» **What to produce**:
In the farm trials interview, how long does Andy Juris say a product sometimes sits on the shop floor?

Awesome. Thanks. Well, you know, something else I heard you talking about is that it sounds like you actually have a pretty dialed in process for how you go about exploring something new on the farm. 


Andy Juris

Yeah, I guess our probably our…

Carol McFarland

I mean, I heard check strips. 


Andy Juris

Right, it’s not formalized, I suppose. Like, as in we have a written policy. I do feel that all too often you get a product, even if it’s free to try and we just throw it in the drills. Sometimes you don’t even do it. It sits on the shop floor for a year or two. And, and then at some point it disappears. And, and one point the guy says, where did it go? And you say, I don’t know, you know, it’s out there in the, you know, , acres it’s out there somewhere. And there’s no point in really doing that. So we do try as much as it just, you know, in the heat of the moment in seeding kills me. We try to do check strips. We try to weigh it across the scale accurately. We try to look at the grain quality. and some of the other things they talk about, whether it be soil, beneficial soil things later on. I know there are farmers out there that I respect imminently that have way better processes than I do. For me, mostly it’s fairly simple. You know, we do the check strips, but I usually have stood there with a lot of guys going, I need to be able to see it with the naked eye to really get a good feel of whether this is working or not. Cause usually if you don’t, you’re going to come in with a statistically insignificant result is my experience here anyway. 


Carol McFarland

Well, it sounds like you’ve got the weigh wagon. I know some folks will do something like they’ll put their strips going one direction and then harvest in another direction to see if they can see a difference on a yield monitor. Do you do any of that kind of process or how do you, and how do you mark out where you’ve done things or keep, keep track of it? How do you build it into your spring workflow? And the planning, where things will go, you know, do you put it on your best ground, your worst ground, that kind of thing? Do you like to put it where your 20 miles away neighbor can see it?

» **Data**:
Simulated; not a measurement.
{"formula": "ScAuIn", "space_group": "P-62c", "property": "Bader charges", "method": {"name": "r²SCAN, with Bader's analysis of the density", "program": "our DFT code", "known_error": "In our tests on over 100 crystals, our DFT code's and VASP's mean charges of an element differed by 0.01 e in the median, and by about 0.3 e at most, in perchlorates, where our DFT code's match a calculation with all the electrons."}, "notes": ["Sites are numbered by element in the order of the structure's list, and are given only where an element's atoms differ by 0.05 e or more.", "A Bader charge is not an oxidation state: in a salt it's usually smaller, and in an alloy it also counts how the atoms share the space.", "Our own script averages the atoms' charges, and gives any maximum of the density on a bond between two like atoms of a non-metal or metalloid to those atoms.", "Electrons between the atoms, as in an electride, count as an atom's unless the density has a maximum there.", "The values leave out spin–orbit coupling."], "caution": "The crystal's structure or ground state is in some doubt; see the notes after the results.", "values": {"mean_charges_e": {"Sc": 1.61, "Au": -1.65, "In": 0.04}, "charges_of_unlike_sites_e": {"Au1": -1.45, "Au2": -1.74}, "mean_basin_volumes_Å3": {"Sc": 11.9, "Au": 27.5, "In": 21.7}}, "structure": {"cell": {"a": 7.636, "c": 7.262}, "sites": [["Sc", "6h", 0.0166, 0.4038, 0.25], ["Au", "2b", 0, 0, 0.25], ["Au", "4f", "1/3", "2/3", 0.5338], ["In", "6g", 0.7247, 0, 0]], "relaxed_in": "r²SCAN", "starting_structure": "a guess, made by putting other elements into another crystal's structure, and relaxing or resizing it with learned potentials"}, "ground_state": {"method": "r²SCAN", "program": "our DFT code", "energy_above_hull_meV_per_atom": 0, "magnetic_order": "none"}, "notes_on_the_results": {"notes": ["The remaining notes are on the crystal's structure and ground state.", "Learned potentials relaxed some other structures of this formula and put them higher, and DFT didn't calculate them, so one may still be lower."]}, "run_times": {"this_property": ["Our DFT code, r²SCAN single point with Bader charges (18 atoms, 7×7×7 k-mesh): 28 s on 16 vCPUs (AMD EPYC)."]}}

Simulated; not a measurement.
{"formula": "Hf4CN3", "space_group": "Pm-3m", "property": "optical response and colour of a metal", "method": {"name": "r²SCAN", "program": "dft", "known_error": "In our tests on 21 metals, its reflectance near 633 nm missed the measured one by 4 percentage points in the median, but by 19 to 28 in copper, TiN and AuAl₂, and in an earlier test by 38 in VN."}, "notes": ["The spectrum is that of independent particles, without local fields or spin–orbit coupling. The free electrons' damping isn't calculated, but taken as 0.1 eV. The transitions between bands are smeared by 0.1 eV, and their lifetimes, which would smooth peaks and dips, are left out.", "A reflectance is a flat surface's at normal incidence, and the colour is that of its mirror reflection in daylight. They and ε are means over polarisations. The film is free-standing and has that mean ε, and the sunlight is AM1.5G. The sphere is far smaller than the wavelength, and a value for a range is a mean over photon energy. The dip is the lowest clear local minimum from 390 to 750 nm, and its place is only rough.", "The lowest plasmon is taken as the first energy at which ε₁ rises through zero with an ε₂ under 2, or under 5 if that zero is sharp. The strongest peak of energy loss can lie far higher."], "structure": {"cell": {"a": 4.554}, "sites": [["Hf", "1a", 0, 0, 0], ["Hf", "3c", 0, 0.5, 0.5], ["C", "1b", 0.5, 0.5, 0.5], ["N", "3d", 0.5, 0, 0]], "relaxed_in": "r²SCAN", "starting_structure": "a calculated one from the Alexandria database"}, "values": {"unscreened_plasma_energy_of_free_electrons_eV": 7.54, "lowest_plasmon_eV": 2.89, "interband_onset_eV": null, "width_of_clear_window_above_plasmon_eV": 0.0, "reflectance_percent": {"450 nm": 41, "550 nm": 82, "633 nm": 87, "650 nm": 88}, "permittivity_at_633_nm": {"ε1": -11, "ε2": 2.9}, "dip_in_reflectance": {"wavelength_nm": 410, "reflectance_percent": 11}, "interband_ε2": {"0.5 eV": 85, "0.75 eV": 20, "1 eV": 6.2, "1.25 eV": 3.1, "1.5 eV": 2.6, "2 eV": 2.1, "3 eV": 1.6, "5 eV": 4.7}, "plasmonic_quality_−ε1/ε2_at_633_nm": 3.9, "colour_CIELAB": {"L*": 92, "a*": -10, "b*": 33, "C*": 35}, "sunlight_absorbed_by_an_opaque_piece_percent": 19, "daylight_through_a_10_nm_film_percent": 67, "absorption_of_a_small_sphere_in_water_um2_per_um3": {"400 to 700 nm": 53, "700 to 1350 nm": 1.4}, "mean_interband_ε2_from_800_to_2500_nm": 16}, "ground_state": {"method": "r²SCAN", "program": "dft", "energy_above_hull_meV_per_atom": 13, "magnetic_order": "none"}, "notes_on_the_results": {"notes": ["With the transitions between bands, the lowest plasmon lies at 2.89 eV, where the mean ε₁ rises through zero and ε₂, with the free electrons' part, is 1.6.", "Up to 8 eV, the mean ε₂ of the transitions between bands has a local peak of 8.3 at 6.2 eV. It is already over 1 at 0.3 eV, the lowest energy that is looked at, so no onset is given. It is over 1 at the plasmon, so no clear window, in which it would stay under 1, opens there.", "Between 0.5 and 5 eV, a small sphere of it in water absorbs with its most prominent peak at 2.54 eV, where its cross-section for each volume is 196 μm² per μm³ and ε is −3.4 + 1.4i. The sphere's plasmon needs ε₁ near −3.5 and a small ε₂."]}, "run_times": {"this_property": ["r²SCAN single point with independent-particle optics (8 atoms, 686 k-points, 52 empty bands): 4.9 min on 4 vCPUs (AMD EPYC)."]}}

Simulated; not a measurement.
{"formula": "Sr3Ga2Sn3", "space_group": "Cmcm", "property": "Bader charges", "method": {"name": "r²SCAN, with Bader's analysis of the density", "program": "our DFT code", "known_error": "In our tests on over 100 crystals, our DFT code's and VASP's mean charges of an element differed by 0.01 e in the median, and by about 0.3 e at most, in perchlorates, where our DFT code's match a calculation with all the electrons."}, "notes": ["Sites are numbered by element in the order of the structure's list, and are given only where an element's atoms differ by 0.05 e or more.", "A Bader charge is not an oxidation state: in a salt it's usually smaller, and in an alloy it also counts how the atoms share the space.", "Our own script averages the atoms' charges, and gives any maximum of the density on a bond between two like atoms of a non-metal or metalloid to those atoms.", "Electrons between the atoms, as in an electride, count as an atom's unless the density has a maximum there.", "The values leave out spin–orbit coupling."], "values": {"mean_charges_e": {"Sr": 1.32, "Ga": -0.47, "Sn": -1.01}, "charges_of_unlike_sites_e": {"Sn1": -1.38, "Sn2": -0.83}, "mean_basin_volumes_Å3": {"Sr": 21.7, "Ga": 26.0, "Sn": 39.0}}, "structure": {"cell": {"a": 4.755, "b": 12.261, "c": 16.064}, "sites": [["Sr", "4c", 0, 0.1607, 0.25], ["Sr", "8f", 0, 0.4323, 0.1078], ["Ga", "8f", 0, 0.2605, 0.6017], ["Sn", "4c", 0, 0.8682, 0.25], ["Sn", "8f", 0, 0.1367, 0.0467]], "relaxed_in": "r²SCAN", "starting_structure": "a calculated one from the Alexandria database"}, "ground_state": {"method": "r²SCAN", "program": "our DFT code", "energy_above_hull_meV_per_atom": 83, "magnetic_order": "none"}, "run_times": {"this_property": ["Our DFT code, r²SCAN single point with Bader charges (16 atoms, 192 k-points): 28 s on 16 vCPUs (Intel Xeon)."]}}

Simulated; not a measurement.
{"formula": "Sc8Se", "space_group": "P-62m", "property": "Bader charges", "method": {"name": "r²SCAN, with Bader's analysis of the density", "program": "our DFT code", "known_error": "In our tests on over 100 crystals, our DFT code's and VASP's mean charges of an element differed by 0.01 e in the median, and by about 0.3 e at most, in perchlorates, where our DFT code's match a calculation with all the electrons."}, "notes": ["A Bader charge is not an oxidation state: in a salt it's usually smaller, and in an alloy it also counts how the atoms share the space.", "Our own script averages the atoms' charges, and gives any maximum of the density on a bond between two like atoms of a non-metal or metalloid to those atoms.", "Electrons between the atoms, as in an electride, count as an atom's unless the density has a maximum there."], "caution": "Some of these results are doubtful; see the notes after them.", "values": {"mean_charges_e": {"Sc": null, "Se": -1.67}, "mean_basin_volumes_Å3": {"Sc": 21.5, "Se": 29.4}, "electrons_outside_the_atoms_per_formula_unit": null}, "structure": {"cell": {"a": 8.313, "c": 3.511}, "sites": [["Sc", "2c", "1/3", "2/3", 0], ["Sc", "3f", 0.2629, 0, 0], ["Sc", "3g", 0.6053, 0, 0.5], ["Se", "1b", 0, 0, 0.5]], "relaxed_in": "r²SCAN", "starting_structure": "a guess, made by putting other elements into another crystal's structure, and relaxing or resizing it with learned potentials"}, "ground_state": {"method": "r²SCAN", "program": "our DFT code", "energy_above_hull_meV_per_atom": 12, "magnetic_order": "none"}, "notes_on_the_results": {"notes": ["The density has maxima away from the nuclei, whose 1.20 electrons per formula unit belong to no atom.", "Some are so faint that a small change of the density could remove them. Sc has +0.36 e with them and about +0.21 without, so its charge is not settled.", "The basins leave out 4% of the cell, where the density is under 0.001 electrons per bohr³ or belongs to no atom."]}, "run_times": {"this_property": ["Our DFT code, r²SCAN single point with Bader charges (9 atoms, 504 k-points): 55 s on 4 vCPUs (AMD EPYC)."]}}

» **Result**:
A year or two.